If you need bulbs for your home, you need LED bulbs. They are cheaper, more efficient, and longer lasting than conventional incadnescent bulbs. Best of all, LED bulbs in 2017 are much, much cheaper than they were when LED bulbs first started getting popular in 2012 or so.
This site is a buying guide for all kinds of LED bulbs, but it'll focus on the A19, which is the most popular bulb size in homes and work places. When you think "bulb" you are thinking of the A19 bulb size/shape with a traditional E26 base. Furthermore, we'll focus on affordable, safe bulbs for budget-focused home owners.
LED bulbs last a long time -- something like 25,000 hours. That's nearly 17 years if you use it 4 hours a day. What that means is that if you can deal with a slightly higher upfront cost, then it's worth it to buy the best bulbs you can. This might be a little bit uncomfortable at the start, but then you can just forget about bulbs for years at a time, all while saving money versus incandescent and CFL bulbs every time you turn on the lights.
This section focuses on the best LED bulbs you can get in 2017. Keep in mind that the best bulb at 60W-equivalent is usually the best bulb at 75W and 100W. We'll note when that's not the case.
We get it: bulbs traditionally were cheap, cheap, cheap, and they lasted long enough, so you want them to be cheap. That's totally understand able! In 2017 you can get a very good LED bulb for cheap, even under $2. It's possible to even get them for less, but at some point you'll be sacrificing too much in tersm of reliability and safety. Our picks are super affordable and also high quality.
You want a lot of light? Then you are looking for a 100W-equivalent bulb. That's 1600 lumens, which is how you get big rooms brightly lit.

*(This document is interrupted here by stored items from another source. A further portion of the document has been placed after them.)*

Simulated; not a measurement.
{"formula": "Sr3Cr(BO3)3", "space_group": "R-3", "property": "band gap", "method": {"name": "HSE06, without phonons or spin–orbit coupling", "program": "dft", "known_error": "In our tests on 44 magnetic insulators of 3d metals, HSE06 missed the measured gap, mostly an edge of absorption, by 0.7 eV on average, and was usually too wide."}, "notes": ["The least direct gap is taken within one spin.", "Excitations within a partly filled d shell can absorb light far below this gap.", "Coordinates of k are in the reciprocal axes of the conventional cell.", "The remaining notes are on the crystal's structure and ground state.", "r²SCAN+U can choose the wrong magnetic order, or give one to a crystal that really has none."], "caution": "The crystal's structure or ground state is in some doubt; see the notes after the results.", "values": {"band_gap_eV": 4.87, "gap_type": "indirect, but nearly direct", "valence_top_at": "zone-boundary point k = (0.5, 0.5, 0)", "conduction_bottom_at": "Γ", "least_direct_gap_eV": 4.9, "least_direct_gap_at": "zone-boundary point k = (0.5, 0.5, 0)", "sizes_of_the_largest_moments_within_atomic_spheres_μB": {"Cr": 2.53}}, "structure": {"cell": {"a": 11.969, "c": 9.011}, "sites": [["Sr", "18f", 0.0391, 0.4722, 0.3049], ["Cr", "3a", 0, 0, 0], ["Cr", "3b", 0, 0, 0.5], ["B", "18f", 0.054, 0.1845, 0.232], ["O", "18f", 0.0101, 0.2639, 0.1842], ["O", "18f", 0.0257, 0.8801, 0.1374], ["O", "18f", 0.0482, 0.1578, 0.3824]], "relaxed_in": "r²SCAN+U (U = 1 eV on Cr)", "starting_structure": "a guess, made by putting other elements into another crystal's structure, and relaxing or resizing it with learned potentials"}, "ground_state": {"method": "r²SCAN+U", "program": "dft", "energy_above_hull_meV_per_atom": 0, "band_gap_eV": 3.38, "magnetic_order": "ferromagnetic", "kind_of_order_is_decided_in_this_method": false}, "notes_on_the_results": {"notes": ["Both edges belong to the majority spin.", "The remaining notes are on the crystal's structure and ground state.", "The magnetic order is undecided, since the lowest states are too close to rank with confidence."]}, "run_times": {"this_property": ["HSE06 single point with band energies (32 atoms, 3×3×3 k-mesh, bands at 3 k-points, spin-polarised): 76 s on 16 vCPUs (AMD EPYC)."]}}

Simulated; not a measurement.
{"formula": "ZnGeF4", "space_group": "C2/c", "property": "refractive index and optical absorption", "method": {"name": "r²SCAN+rVV10 by independent particles, moved to HSE06's gap, without excitons, local fields, phonons or spin–orbit coupling", "program": "dft", "known_error": "In our tests on 54 crystals with direct gaps over 1.2 eV, it missed the refractive index measured below the gap by 3% on average, while Abbe numbers were about a quarter too high, and absorption near the edge was often only half the measured."}, "notes": ["Local fields would lower the index and the absorption most for light polarised perpendicular to its layers. In our tests on four layered semiconductors, that index less the one within the layers was 0.2 to 0.6 too high, so a large birefringence may be half the real one, and a small one many times too small or of the wrong sign.", "The onsets share the error of HSE06's gap. In our tests on 31 oxides and halides of Zn, Cd, Ga, In, Ge, Sn or Sb, HSE06's gap was nearly always narrower than the measured one, by 0.55 eV on average.", "Coordinates of k are in the reciprocal axes of the conventional cell.", "The remaining notes are on the crystal's structure and ground state.", "The gap of a halide in r²SCAN+rVV10 is typically 25 to 35% too narrow, by our tests."], "structure": {"cell": {"a": 6.722, "b": 13.923, "c": 4.52, "beta": 129.4}, "sites": [["Zn", "4e", 0, 0.1885, 0.25], ["Ge", "4e", 0, 0.5921, 0.25], ["F", "8f", 0.1464, 0.3041, 0.6452], ["F", "8f", 0.181, 0.1085, 0.6918]], "relaxed_in": "r²SCAN+rVV10", "starting_structure": "a calculated one from the Alexandria database"}, "values": {"refractive_index_at_long_wavelengths": 1.7, "electronic_permittivity": 2.9, "refractive_index_at_589_nm": 1.74, "refractive_index_at_589_nm_by_polarisation": {"at 24° from a": 1.7, "along b": 1.73, "at 16° from c": 1.8}, "birefringence_at_long_wavelengths": 0.087, "birefringence_at_589_nm": 0.104, "abbe_number": 25, "onset_of_direct_absorption_at_1_per_μm_eV": 4.64, "onset_above_band_gap_eV": 0.67, "onset_of_direct_absorption_at_10_per_μm_eV": 4.77, "direct_absorption_at_589_nm_per_μm": 0, "efficiency_of_an_ideal_solar_cell_0.5_μm_thick_by_direct_absorption_percent": 0.0}, "ground_state": {"method": "r²SCAN+rVV10", "program": "dft", "energy_above_hull_meV_per_atom": 136, "magnetic_order": "none"}, "notes_on_the_results": {"notes": ["Every transition is moved up by 0.89 eV, which makes the least direct gap 4.62 eV, as in HSE06. The band gap in HSE06 is 3.98 eV, and without phonons nothing is absorbed between the two.", "The transition across r²SCAN+rVV10's least direct gap, at a point near k = (0.33, 0, 0.05), is weak: its Kane energy 2|p|²/m is 0.78 eV, as a mean over polarisations. The first transition at that point whose mean Kane energy is 1 eV or more lies 0.62 eV higher.", "Some polarisation reaches 1 per μm at 4.62 eV, and at 5.05 eV all of them do, a spread of 0.43 eV. The first polarisation lies along b and the last perpendicular to the bc plane, 90° apart.", "Up to 12 eV, the mean ε₂, smoothed by 0.1 eV, has peaks of 3.1 at 5.3 eV, 2.8 at 6.2 eV, 2.3 at 8.1 eV and 1.9 at 9.6 eV."]}, "run_times": {"this_property": ["HSE06 single point with band energies (12 atoms, 32 k-points, bands at 6 k-points): 13 s on 16 vCPUs (AMD EPYC).", "r²SCAN+rVV10 single point with independent-particle optics (12 atoms, 105 k-points, 90 bands, k·p interpolation between the k-points): 44 s on 4 vCPUs (AMD EPYC).", "r²SCAN+rVV10 single point with independent-particle optics (12 atoms, 105 k-points, 1 k-point for the optics, 22 empty bands): 25 s on 4 vCPUs (AMD EPYC).", "Together these used 8.1 vCPU-minutes."]}}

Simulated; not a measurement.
{"formula": "LiTaF6", "space_group": "R-3", "property": "spin–orbit splittings at the band edges", "method": {"name": "r²SCAN with spin–orbit coupling", "program": "dft", "known_error": "In our tests on 11 semiconductors with no atom heavier than tellurium, r²SCAN's split-off energies were typically 5% under the measured ones (in Carrier and Wei, arXiv:cond-mat/0403409), while its gaps are usually too narrow, and its spin splittings have had only one test against measurement (Sakano et al., arXiv:1205.3005)."}, "notes": ["The bands, and so the gap, were made self-consistent with spin–orbit coupling, with no atom moved.", "The crystal has an inversion, which with time reversal keeps every level twofold, so no band's spins are split.", "Coordinates of k are in the reciprocal axes of the conventional cell.", "The remaining notes are on the crystal's structure and ground state.", "The gap of a halide in r²SCAN is typically 25 to 35% too narrow, by our tests.", "With spin–orbit coupling a gap in r²SCAN is usually too narrow, so it needn't be nearer the real one than the gap without."], "values": {"r²SCAN_gap_without_the_coupling_eV": 7.12, "r²SCAN_gap_with_the_coupling_eV": 6.97, "valence_top_at": "Γ", "conduction_bottom_at": "zone-boundary point k = (0.5, 0, 0.5)", "valence_spin_splitting_meV": 0, "valence_spin_splitting_coefficient_α_eV_Å": 0, "conduction_split_off_energy_eV": 0.49, "conduction_spin_splitting_meV": 0, "conduction_spin_splitting_coefficient_α_eV_Å": 0}, "structure": {"cell": {"a": 5.205, "c": 13.618}, "sites": [["Li", "3a", 0, 0, 0], ["Ta", "3b", 0, 0, 0.5], ["F", "18f", 0.0088, 0.4023, 0.2475]], "relaxed_in": "r²SCAN", "starting_structure": "a calculated one from the Materials Project"}, "ground_state": {"method": "r²SCAN", "program": "dft", "energy_above_hull_meV_per_atom": 0, "magnetic_order": "none"}, "notes_on_the_results": {"notes": ["Without the coupling, the conduction edge at the zone-boundary point k = (0.5, 0, 0.5) has three levels within 119 meV. With it, the second pair of levels there lies 80 meV higher than the first, and the third 533 meV higher. That fits one threefold level which the crystal field has split, with a split-off energy of 485 meV, though the levels' orbitals weren't examined.", "Without the coupling, the valence edge isn't a threefold level that lies clear of the other bands, so it gets no split-off energy."]}, "run_times": {"this_property": ["r²SCAN+SOC single point with band energies (8 atoms, 98 k-points, with a search for the band edges over many further k-points): 7 s on 16 vCPUs (AMD EPYC)."]}}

Incandescent bulbs -- the ones most of use grew up with -- were sold using watts. A 40W was good for reading, a 60W was the most common one used for lighting homes, 75W was pretty bright and also used for general lighting, and then 100W meant you needed maximum brighthess. It all made sense. LED bulbs use a fraction of the energy of an incandescent bulb, so watts don't really makes sense any more. Instead bulb makers use lumens, though they tend to mention the "watt-equivalent" amount as well. Here is a chart to learn what brightness you want and what bulb you need.
|Watts||Lumens||Actual Power||Common Use?||LED Bulb Pick|
|75||1110||$11.5||More light||Amazon Basics|
|100||1600||14||High ceilings||Philips 455717|
Incandescent bulbs are pretty much burning and, like most things that burn, they put out a soft yellow light. This tone is described in terms of degrees Kelvin, with lower number being known as "warm" and higher numbers being called "cool" (because of the blue tones they take on).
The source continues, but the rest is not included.